Aim of the task
Give the data again exactly, stopping after the "HSE06 run on Al3Cu8CoTi4" line.

__________

Simulation summary

HSE06 run on SnCdPbTe3 (P3m1, trigonal) (remark: doubtful) finished: calculated electronic band gap = 0.3 eV
r²SCAN+D4 run on C10H24Cu2N4O8 (P-1, triclinic), pressurized to 1 GPa (remark: not the ground state; doubtful) finished: hole effective mass (harmonic mean over directions) = 3.054 m₀
r2SCAN run on Mg2SnO4 (I-42d) finished: calculated electronic band gap = 2.8 eV
PBEsol run on Hg2RaP2 (P-3m1, trigonal) finished: formation energy = -0.4 eV per atom
HSE06 run on Al3Cu8CoTi4 (P4/mmm, tetragonal), pressurized to 16 GPa (remark: doubtful: the cell isn't fully relaxed) finished: calculated electronic band gap = 0.0 eV
PBEsol run on face-centered cubic gold, (111) biaxial strain, ε = +1.5% finished: N(E) within ~0.2 eV of E_F = 0.287 states/eV per atom, average Fermi velocity = 13.36 10⁵ m/s, ⟨σ_∥⟩ (tension positive) = 2.147 GPa
LDA run on Li2SiWO6 (R3, rhombohedral) finished: volume = 9 Å³/atom
r2SCAN run on Cu2MgCl4 (Aem2), at 2 GPa (remark: doubtful: this method may have relaxed the cell to another structure than the given one) finished: hole effective mass (harmonic mean over directions) = 1.830 m₀
r2SCAN run on Sr2LaTaO6 (C2/m) finished: calculated smallest direct gap = 4.444 eV
r²SCAN-L run on LiO2 (Pa-3) finished: N(E) within ~0.4 eV of E_F = 1.246 states/eV per atom
MVS run on CuAl2-type iron distannide, under +3% shear between [100] and [001] finished: N(E) within ~0.2 eV of E_F = 0.518 states/eV per atom, spin polarization near E_F = -34.87 %, largest single-site spin moment (m_max) = 2.289 μ_B; vs expt.: unstrained FeSn2 (I4/mcm): ordered moment = 1.7 μB (for Fe, at 5 K)
r2SCAN run on SnCdNaKS4 (I-4, tetragonal) finished: formation energy = -1.0 eV per atom
r2SCAN run on TiZrBa2N4 (P4mm, tetragonal) finished: volume = 17 Å³/atom
r2SCAN run on HgLi2SiSe4 (Pmn21, orthorhombic) finished: electron effective mass m* = 0.22 m₀
PBEsol run on Y4N2STe2 (C2/m), +1.6% uniaxial strain along [001], other dimensions held finished: ΔE vs. the undeformed cell = 1.140 meV/atom, uniaxial stress (tension positive) = 1.120 GPa
PET-OMat-S (machine-learned potential) run on CuNi2Pd4Co (P4mm, tetragonal) finished: formation energy = 0.0 eV per atom
MACE-MPA-0 (machine-learned potential) run on Y8Pd (P-62m), -1.6% biaxial strain in the (0001) plane finished: volume = 30 Å³/atom
PBEsol run on Pb3Hg2S4Te (R3m), at 2 GPa finished: volume = 24 Å³/atom
HSE06 run on Fe2Sb3 (R-3c) finished: N(E) within ~0.2 eV of E_F = 0.296 states/eV per atom, spin polarization near E_F = 16.02 %, largest single-site spin moment (m_max) = 3.067 μ_B
HISS+SOC run on LaYSbBi (R3m, rhombohedral), +2% uniaxial strain parallel to [11-20] finished: N(E) within ~0.2 eV of E_F = 0.105 states/eV per atom
r²SCAN+D4 run on CB4Cl6O (R3m, rhombohedral) (remark: doubtful) finished: hole effective mass (harmonic mean over directions) = 6.217 m₀
r2SCAN run on MgZn2InGaO6 (Pm), +0.5% biaxial strain in the (001) plane finished: maximum distance from In to its first-shell neighbors = 2.246 Å, strain perpendicular to the (001) plane = -0.424 %
TM run on AuNiZrSi2 (I-4m2, tetragonal) finished: formation energy = -0.6 eV per atom
HSE06 run on CsTaAs2O8 (C2/m), -0.5% biaxial strain in the (010) plane finished: calculated smallest direct gap = 5.037 eV, ΔE vs. the undeformed cell = 0.265 meV/atom, ⟨σ_∥⟩ (tension positive) = -0.194 GPa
Computed values

When a (110) slab of Ti<sub>5</sub>Zn<sub>4</sub>Al in P4/mmm, no. 123 (7.9 Å thick film) is calculated with PBEsol, the surface energy is 1.9 J/m².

1. SmPd2Al3 (P6/mmm): B3LYP formation enthalpy -1.00 eV/atom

__________

Task answer
Simulation summary

HSE06 run on SnCdPbTe3 (P3m1, trigonal) (remark: doubtful) finished: calculated electronic band gap = 0.3 eV
r²SCAN+D4 run on C10H24Cu2N4O8 (P-1, triclinic), pressurized to 1 GPa (remark: not the ground state; doubtful) finished: hole effective mass (harmonic mean over directions) = 3.054 m₀
r2SCAN run on Mg2SnO4 (I-42d) finished: calculated electronic band gap = 2.8 eV
PBEsol run on Hg2RaP2 (P-3m1, trigonal) finished: formation energy = -0.4 eV per atom
HSE06 run on Al3Cu8CoTi4 (P4/mmm, tetragonal), pressurized to 16 GPa (remark: doubtful: the cell isn't fully relaxed) finished: calculated electronic band gap = 0.0 eV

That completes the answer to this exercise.